Our neighbor Marc grilled up the best flatbread seasoned with fresh sage and rosemary a few weeks ago at our block party. I’d never had flatbread off the grill before, particularly flatbread this good. It disappeared in SECONDS. But had we neighbors not been so greedy and gobbled them up still warm on the spot, Marc says these are a great alternative to a bun for hotdogs or sausages. I can’t wait to try it. But in the meantime, here’s the recipe which he says is “completely and thorough plagiarized from Mario Batali’s grill book.” Hey, we’ve all been there, Marc.
From Mario Batali’s Italian Grill
3 ¼ cups all-purpose flour (plus more for dusting)

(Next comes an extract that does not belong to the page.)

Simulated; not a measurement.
{"formula": "VBe12", "space_group": "I4/mmm", "property": "Bader charges", "method": {"name": "r²SCAN, with Bader's analysis of the density", "program": "our DFT code", "known_error": "In our tests on over 100 crystals, our DFT code's and VASP's mean charges of an element differed by 0.01 e in the median, and by about 0.3 e at most, in perchlorates, where our DFT code's match a calculation with all the electrons."}, "notes": ["Sites are numbered by element in the order of the structure's list, and are given only where an element's atoms differ by 0.05 e or more.", "A Bader charge is not an oxidation state: in a salt it's usually smaller, and in an alloy it also counts how the atoms share the space.", "Our own script averages the atoms' charges, and gives any maximum of the density on a bond between two like atoms of a non-metal or metalloid to those atoms.", "Electrons between the atoms, as in an electride, count as an atom's unless the density has a maximum there.", "The remaining notes are on the crystal's structure and ground state.", "r²SCAN can give a metal moments that are too large, or that the real one lacks, and can choose the wrong order."], "structure": {"cell": {"a": 7.213, "c": 4.139}, "sites": [["V", "2a", 0, 0, 0], ["Be", "8f", 0.25, 0.25, 0.25], ["Be", "8i", 0.3488, 0, 0], ["Be", "8j", 0.2884, 0.5, 0]], "relaxed_in": "r²SCAN", "starting_structure": "a calculated one from the Materials Project"}, "values": {"mean_charges_e": {"V": 0.84, "Be": 1.04}, "charges_of_unlike_sites_e": {"Be1": 1.18, "Be2": 0.87, "Be3": 1.05}, "mean_basin_volumes_Å3": {"V": 11.1, "Be": 4.0}, "electrons_outside_the_atoms_per_formula_unit": 13.26}, "ground_state": {"method": "r²SCAN", "program": "our DFT code", "energy_above_hull_meV_per_atom": 0, "magnetic_order": "antiferromagnetic"}, "notes_on_the_results": {"notes": ["The density has maxima away from the nuclei, whose 13.26 electrons per formula unit belong to no atom.", "The basins leave out 45% of the cell, where the density is under 0.001 electrons per bohr³ or belongs to no atom."]}, "run_times": {"this_property": ["Our DFT code, r²SCAN single point with Bader charges (26 atoms, 400 k-points, spin-polarised): 79 s on 16 vCPUs (AMD EPYC)."]}}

2 tsp instant or rapid-rise yeast
1 tbs salt
1 tbs sugar
1 ½ tablespoons fresh sage/rosemary, etc.
1 cup warm water
½ cup dry white wine (room temperature)
1 tablespoons plus 7 tsp extra-virgin olive oil
Oiled large bowl for dough to rise in.
In a large bowl, mix the flour, yeast, salt, sugar and herbs, and mix well. Make a well in the center of the dry ingredients and add the warm water, wine and olive oil. Using a wooden spoon (I just used my fingers) stir the we ingredients into the dry until the mixture is too stiff to stir, then mix with your hands in a bowl until the dough comes together and pulls away from the sides of the bowl.
Lightly dust a work surface and turn the dough out. Knead gently for 5 minutes, or until the dough is smooth, elastic and only slightly sticky. Add the dough to the large oiled bowl, turning to coat the dough. Cover with plastic wrap or towel, and leave to rise for about an hour.
Gently punch down the dough, turn out on a cutting board or work surface, and cut into 10 pieces. Roll each piece into a ball, and place on a lightly oiled sheet. Cover loosely and let sit for another 30 minutes.
Flatten with hands and/or a lightly floured rolling pin, and grill! 1 ½ minutes on each side, and you’re done.